Purpose
Use this mapping when an AI-related case is known only through public reporting, public statements, public documentation, screenshots, papers, or third-party summaries. The goal is to separate what is known, what is inferred, what is missing, and what must not be concluded.
Actor-Authority-Evidence map
| Layer | What to identify | Evidence to retain | What not to assume |
|---|---|---|---|
| Human requester or operator | Who initiated, approved, used, or relied on the AI-mediated action. | Public statement, workflow description, timestamp, review record, approval record if public. | Do not assume actual control merely because a human was nominally present. |
| Affected human or account owner | Who was affected and who could appeal, recover, contest, or stop the result. | Public report, notice, appeal path, recovery path, support record if public. | Do not assume appeal or recovery was effective without evidence. |
| AI assistant or agent | What the AI judged, recommended, routed, generated, or executed. | Product description, transcript, prompt log if public, incident report, visible output. | Do not treat a model-output error as the only possible failure mode. |
| Platform automation layer | Which automated workflow acted after the AI output or user interaction. | Public architecture description, support-flow documentation, API behavior, public postmortem. | Do not assume the AI had final authority if automation or platform rules executed the action. |
| Privileged system or API | Whether account recovery, credential changes, production actions, tool execution, or rollback suppression occurred. | Public technical note, audit excerpt if public, timeline, affected-state record. | Do not infer privileged access without evidence. |
| Accountable organization or human authority | Who could have paused, reversed, escalated, or contained the action before irreversibility. | Governance statement, incident response note, escalation path, responsible team statement. | Do not convert organizational responsibility into proof that refusal was available in time. |
| External attacker, if any | Whether an external actor manipulated, induced, exploited, or routed the AI-mediated process. | Public vulnerability report, disclosure timeline, exploit description, official statement. | Do not attribute intent, identity, or causation beyond public evidence. |
| Evidence custodian | Who preserves logs, messages, timestamps, recovery records, approvals, and missing-evidence notes. | Public preservation statement, investigation scope, evidence inventory if public. | Do not treat missing evidence as proof of safety, refusal, or procedural validity. |
Minimal public-source review questions
- What did the AI judge, recommend, route, generate, or execute?

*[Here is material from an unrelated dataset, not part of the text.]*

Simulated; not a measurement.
{"formula": "CsCrP2Se5S2", "space_group": "C2", "property": "band gap", "method": {"name": "HSE06, without phonons or spin–orbit coupling", "program": "dft", "known_error": "In our tests on 44 magnetic insulators of 3d metals, HSE06 missed the measured gap, mostly an edge of absorption, by 0.7 eV on average, and was usually too wide."}, "notes": ["Whether the gap is direct is judged in the zone of the magnetic cell, which is twice as large as the crystal's primitive cell and folds its bands.", "HSE06 can open a false gap in a magnetic chalcogenide, pnictide or intermetallic compound of V, Cr, Fe, Co or Ni that is really a metal, or make a real gap far too wide: in one of our tests three times the measured one.", "Excitations within a partly filled d shell can absorb light far below this gap.", "The remaining notes are on the crystal's structure and ground state.", "r²SCAN+rVV10 can choose the wrong magnetic order, or give one to a crystal that really has none."], "values": {"band_gap_eV": 2.58, "gap_type": "indirect", "least_direct_gap_eV": 2.66}, "structure": {"cell": {"a": 9.039, "b": 9.729, "c": 6.946, "beta": 99.29}, "sites": [["Cs", "2a", 0, 0, 0], ["Cr", "2b", 0, 0.5807, 0.5], ["P", "4c", 0.2013, 0.2395, 0.5767], ["Se", "2b", 0, 0.0944, 0.5], ["Se", "4c", 0.1472, 0.6118, 0.2197], ["Se", "4c", 0.1824, 0.7581, 0.6749], ["S", "4c", 0.1452, 0.4115, 0.7099]], "relaxed_in": "r²SCAN+rVV10", "starting_structure": "a calculated one from the Open Quantum Materials Database"}, "ground_state": {"method": "r²SCAN+rVV10", "program": "dft", "energy_above_hull_meV_per_atom": 0, "band_gap_eV": 1.83, "magnetic_order": "antiferromagnetic"}, "run_times": {"this_property": ["HSE06 single point with band energies (22 atoms, 12 k-points, bands at 8 k-points, spin-polarised): 2.1 min on 16 vCPUs (Intel Xeon)."]}}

- Which authority path was involved: account recovery, credential change, tool execution, production action, privileged API, rollback, or appeal removal?
- Could an accountable human stop, suspend, reverse, or escalate the action before irreversible effect?
- What evidence is public, what is inferred, and what is missing?
- What conclusions must remain unresolved because internal logs, private records, or official findings are unavailable?
Safe public wording
How this connects to adoption review
For adoption review, this mapping helps teams ask whether an AI system is being introduced into an authority path where future incidents would become difficult to reconstruct or stop in time. If a public-source review cannot identify the responsible actor, authority path, evidence custodian, or refusal window, the same gap should be checked before deployment, procurement, or expanded access.
Practical template
After using this mapping guide, use the public-source review template to record sources, public facts, inferences, unknowns, authority paths, evidence gaps, and safe summary wording.
Limits
This mapping does not create certification, approval, compliance status, official attribution, legal conclusion, safety guarantee, or proof of institutional adoption. It is a structured way to keep public-source incident review from becoming either speculation or mere output-error commentary.